Abstract: Microservice architecture has rapidly gained popularity for building large-scale latency-sensitive online applications. The architecture supports decomposing an application into a collection of fine-grained and loosely-coupled services called microservices. This modular architecture enables independent management of microservices for agility, scalability, and fault isolation. However, the modular design of microservices architecture leads to a large graph of interacting microservices whose influence on each other is non-trivial. As a result, performance management and debugging of microservices architecture is a challenging problem. This thesis develops techniques built on optimization theory and machine learning to address performance management problems in microservices architecture. Specifically, this thesis focuses on solving two critical issues faced in microservices architecture: configuration tuning and bottleneck detection.

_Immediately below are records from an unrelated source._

{"compound": "Ag8CuIn5", "space_group": "P3m1", "system": "substitutional platinum impurity at the silver site (Pt_Ag) (site 2 of 8), doped with 4.17% platinum", "method": "TASK", "remark": "doubtful: the cells may differ in a second way, such as a distortion that only some of them made, so their differences needn't come from the stated change", "average DOS within approximately ±0.4 eV of the Fermi level [states/eV per atom]": 0.269}
{"compound": "GeSSe", "system": "two-dimensional crystal", "method": "MS-PBEl", "remark": "doubtful", "ionisation energy [eV]": 4.66}
{"compound": "Ag3Al2NiTi6", "space_group": "I4mm", "method": "PBEsol", "formation enthalpy [eV/atom]": -0.16}
{"compound": "HgTe", "space_group": "P3221", "system": "Sn substituting for Hg, 1 in 12", "method": "HSE06", "calculated largest energy gap near the Fermi level [eV]": 1.047, "calculated E_LUMO − E_HOMO [eV]": 1.047, "observed": "undoped HgTe (F-43m): band gap = 0.0 eV (300 K)"}
{"compound": "ordered Ga0.75Al0.25P0.5Sb0.5", "space_group": "Pm", "system": "substitutional germanium impurity at the gallium site (Ge_Ga) (site 3 of 3), 1 of 12 replaced", "method": "r²SCAN", "a-axis lattice constant [Å]": 6.712, "b [Å]": 4.116, "c-axis lattice parameter [Å]": 7.078, "mean dopant–neighbour distance over the 4 closest atoms [Å]": 2.560, "change in average atomic volume [%]": 0.659}
{"compound": "Y3NpH8", "space_group": "Pm-3m", "method": "MACE-MPA-0 (machine-learned potential)", "remark": "not the ground state", "G_Hill [GPa]": 51.97, "polycrystalline Young's modulus (Hill) [GPa]": 129.9, "ω_max(Γ) of the simulation cell [cm-1]": 1108, "ΔE_mix vs. Fm-3m NpH2 and Fm-3m YH2 [meV atom⁻¹]": 10.41, "Poisson's ratio (Voigt–Reuss–Hill average)": 0.250, "longitudinal sound velocity v_l (polycrystalline) [km s⁻¹]": 5.138}
{"compound": "ordered In0.5Ga0.5As(010) slab", "space_group": "Pmc21", "system": "film 14.4 angstroms in thickness", "method": "HSE06", "CBM depth below vacuum [eV]": 3.99}
{"compound": "NiPRh(10-10) slab", "space_group": "P-62m", "system": "film 15.3 angstroms in thickness", "method": "HSE06", "average DOS within approximately ±0.2 eV of the Fermi level [states/eV per atom]": 0.280}
{"compound": "Au5Pd4(100) slab", "space_group": "I4/mmm", "system": "film 8.5 angstroms in thickness", "method": "r²SCAN", "average DOS within approximately ±0.2 eV of the Fermi level [states/eV per atom]": 0.750}
{"compound": "BiCu2In2Sb", "space_group": "P-4m2", "method": "BEEF-vdW", "remark": "doubtful: it includes the strain energy of another functional's geometry", "ΔE_mix vs. F-43m InCuSb and F-43m InCuBi [meV atom⁻¹]": -0.243}
{"compound": "ordered ZnSn0.5Ge0.5N2", "space_group": "I-4", "system": "substitutional aluminum impurity at the zinc site (Al_Zn) (site 1 of 2), 1 of 8 replaced", "method": "PBEsol", "calculated largest energy gap near the Fermi level [eV]": 0.744, "calculated E_LUMO − E_HOMO [eV]": 0.000}
{"compound": "GePtYb(001) slab", "space_group": "Pnma", "system": "film 14.9 angstroms in thickness", "method": "PBEsol", "surface formation energy [J/m^2]": 1.49}
{"compound": "Be2SSe4Zn3", "space_group": "Cm", "method": "PBEsol", "K_0 [GPa]": 72}
{"compound": "Co5Fe2Ni3", "space_group": "P3m1", "system": "substitutional manganese impurity at the iron site (Mn_Fe) (next to 3 Co, 6 Fe and 3 Ni), doped with 25% manganese", "method": "rev-vdW-DF2", "average DOS within approximately ±0.4 eV of the Fermi level [states/eV per atom]": 1.402, "spin polarization ratio near the Fermi energy [%]": -21.69, "M_tot per cell [μ_B]": 22.07, "max. atomic spin moment m_s [μ_B]": 2.029}
{"compound": "Sr5N2S2", "space_group": "C2/m", "system": "(010) surface, 9.7 Å film", "method": "HISS", "ionisation energy [eV]": 3.58}
{"compound": "LaNi4Sc", "space_group": "F-43m", "system": "substitutional hafnium impurity at the scandium site (Hf_Sc), 1 of 4 replaced", "method": "vdW-DF2", "remark": "doubtful: it includes the strain energy of another functional's geometry", "substitutional energy [eV]": 0.76}
{"compound": "YbCu4Cd", "space_group": "F-43m", "system": "neutral Cu-on-Cd antisite, 24-atom cell", "method": "HSE06", "average DOS within approximately ±0.4 eV of the Fermi level [states/eV per atom]": 0.418}
{"compound": "LiMgN3SiSr", "space_group": "C2/m", "method": "r²SCAN", "reciprocal of the direction-averaged inverse hole effective mass [m_0]": 1.920}
{"compound": "Al2LaO6Y", "space_group": "Imm2", "method": "vdW-DF-cx", "remark": "doubtful: it includes the strain energy of another functional's geometry", "ΔE_mix vs. Imma LaAlO3 and Imma YAlO3 [meV atom⁻¹]": 15.71}
{"compound": "Bi2SSe2(010) slab", "space_group": "Pnma", "system": "film 6.1 angstroms in thickness", "method": "HSE06", "CBM depth below vacuum [eV]": 3.42}
{"compound": "La2SbTe3(100) slab", "space_group": "P4/nmm", "system": "film 11.1 angstroms in thickness", "method": "r²SCAN", "calculated VBM–CBM gap [eV]": 0.00}
{"compound": "AsBa2BiCd(110) slab", "space_group": "Cmc21", "system": "film 9.1 angstroms in thickness", "method": "r2SCAN+D3(BJ)-ATM+SOC", "remark": "doubtful: it includes the strain energy of another functional's geometry", "surface formation energy [J/m^2]": 0.73}
{"compound": "Sc2AuGa3", "space_group": "P3m1", "method": "AM05", "average DOS within approximately ±0.2 eV of the Fermi level [states/eV per atom]": 0.255}
{"compound": "AlCuTi", "space_group": "P-6m2", "method": "r2SCAN-L", "remark": "doubtful: it includes the strain energy of another functional's geometry", "formation enthalpy [eV/atom]": -0.31}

Application configuration tuning is essential to improve performance and utilization, but the microservice architecture leads to a very large configuration search space with interdependent parameters. We jointly optimize the parameters to deal with interdependence and develop practical dimensionality reduction strategies based on available system characteristics to reduce the size of the search space. Our pre-deployment (offline) evaluation of different optimization algorithms and dimensionality reduction techniques across three popular benchmark applications highlights the importance of configuration tuning in reducing tail latency (by as much as 46%). Post-deployment tuning of real-world applications requires dynamic reconfiguration as the workloads are complex and time-varying. Moreover, the tuning process must reduce application interruptions to maintain the quality of service and application uptime. We design OPPerTune, a framework that uses various machine learning algorithms to handle the challenges involved with post-deployment tuning. We evaluate OPPerTune on a benchmarking application deployed on an enterprise cluster with synthetic and production traces to analyze its effectiveness in (a) determining which configurations to tune and (b) automatically managing the scope at which to tune the configurations. Our experimental results show that OPPerTune reduces the end-to-end P95 latency of microservices applications by more than 50% over expert configuration choices made ahead of deployment.
Beyond configuration tuning, it is critical to detect and mitigate sources of performance degradation (bottlenecks) to avoid revenue loss. As part of the proposed work, we will investigate techniques to detect and mitigate bottlenecks in microservices applications. We plan on exploring different mitigation strategies, including configuration tuning (e.g., autoscaling, application configuration tuning, etc.). Our preliminary results using graph neural networks show that we can improve bottleneck detection accuracy and precision by up to 15% and 14% compared to the techniques used in existing work.
It is our thesis that optimization and machine learning algorithms coupled with system characteristics can effectively address the complexities of configuration tuning and bottleneck detection and mitigation in large-scale microservices applications.